Document segment START

Help Your Child Cope With Grief
IN A busy bookstore, an exasperated mother cried out to a salesperson: “You have a store full of books but nothing to help my child!” The mother was seeking guidance to help her young son cope with the sudden death of a close family member.
This mother’s concern was valid. How distressing it is for a young child to face the reality of death! Children thrive under the care of their family, yet death can take away a loved one with whom a child has formed a close bond. As a parent, how can you help your child when such a loss is imminent or has already occurred?
Of course, faced with the loss of a loved one, you may be struggling to cope with your own emotions; you may feel anguished and preoccupied. However, you must not forget that your child needs your support. “Children overhear bits and pieces of conversations, and, when left to their own devices, frequently distort or misinterpret information,” notes a publication distributed by a hospice in Minnesota, U.S.A. It further states: “Children need to be told the facts.” So it may be wise to explain the facts to your children, according to their level of understanding. This is challenging, since children may differ greatly in their ability to comprehend what is happening.—1 Corinthians 13:11.

Document segment END

**What you are asked to do:**
According to the article on helping a child cope with grief, in which U.S. state is the hospice that distributed the quoted publication?

Recorded data START

DFT results

r²SCAN predicts that Mn3Pd20P6 [No. 225] has a mean atomic volume of 14.9 Å³ per atom.

r2SCAN+U+rVV10 predicts that KMn5Br12 [No. 12] has a mean atomic volume of 28.1 Å³ per atom.

r²SCAN predicts that NaLi2BeF6 [No. 15] has a mean atomic volume of 12.2 Å³ per atom.

r²SCAN gives Ba2Pd3Ga4Sn [No. 115] a mean atomic volume of 22.3 Å³ per atom.

r2SCAN+rVV10 gives Cs2Y2NpSe6 [No. 12] a mean atomic volume of 34.5 Å³ per atom.

r2SCAN+rVV10 predicts that La2IrBr [R-3m] has a mean atomic volume of 29.4 Å³ per atom.

r2SCAN+U+rVV10 gives Tl3Mn2PdCl9 [No. 164] a mean atomic volume of 24.5 Å³ per atom.

r²SCAN gives Y6Ni2Ru [No. 71] a mean atomic volume of 23.7 Å³ per atom.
Compound; Case; Theory; Remark; Result
amorphous InGaZnO4 (a-InGaZnO4); "In atom (bonded to 5 O; 3.84 Å from the defect) at an O vacancy holding one H (charge -1; as H on metal; the missing O was bonded to 1 In, 2 Ga and 1 Zn; nearest metals Zn at 1.8 Å, Ga at 2.2 Å, Ga at 2.4 Å, In at 2.5 Å and Ga at 2.9 Å)"; HSE06 on r2SCAN geometries; "such values missed their lab check, which had only other elements; a learned potential made the glass; it may ionize in a larger cell; metals trap two of the electrons, and in HSE06 such forms are almost never as stable as charge +1; includes a lasting rearrangement of the glass"; quadrupole coupling constant C_Q of ¹¹⁵In 271 MHz
In-Ga-O in the amorphous phase (In:Ga at. ratio 3:1); "In atom (bonded to 4 O; to 5 O without the defect; 2.63 Å from the defect) at an O vacancy holding one H (charge +1; as H on metal; the missing O was bonded to 2 In and 1 Ga; nearest metals Ga at 1.8 Å, In at 2.6 Å, In at 2.6 Å, Ga at 2.9 Å and In at 3.6 Å)"; LAK on r2SCAN geometries; "such values missed their lab check, which had only other elements; a learned potential made the glass"; quadrupole coupling constant C_Q of ¹¹⁵In -335 MHz
amorphous In-Ga oxide (In:Ga = 1:1); "In atom (with a share of the trapped electrons; neighbours O at 2.09, 2.18, 2.24 and 2.36 Å; nearest metal In at 2.98 Å; 1.72 Å from the defect) at an O vacancy (charge 0; the missing O was bonded to 3 In; nearest metals In at 1.7 Å, In at 1.9 Å, In at 2.6 Å, Ga at 3.4 Å and Ga at 3.5 Å)"; r2SCAN; "such values missed their lab check, which had only other elements; a learned potential made the glass"; "quadrupole coupling constant C_Q of ¹¹⁵In 299 MHz; η (EFG) 0.41"
amorphous In-Ga-Zn-O (In:Ga:Zn = 4:2:3); "In atom (bonded to 6 O; 3.71 Å from the defect) at an O vacancy holding one H (charge +1; as H on metal; the missing O was bonded to 2 In and 1 Ga; nearest metals Ga at 1.7 Å, In at 2.2 Å, In at 2.3 Å, Zn at 2.7 Å and Zn at 3.5 Å)"; HSE06 on r2SCAN geometries; "such values missed their lab check, which had only other elements; a learned potential made the glass"; quadrupole coupling constant C_Q of ¹¹⁵In -168 MHz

Recorded data END

**Task solution:**
The hospice is in Minnesota.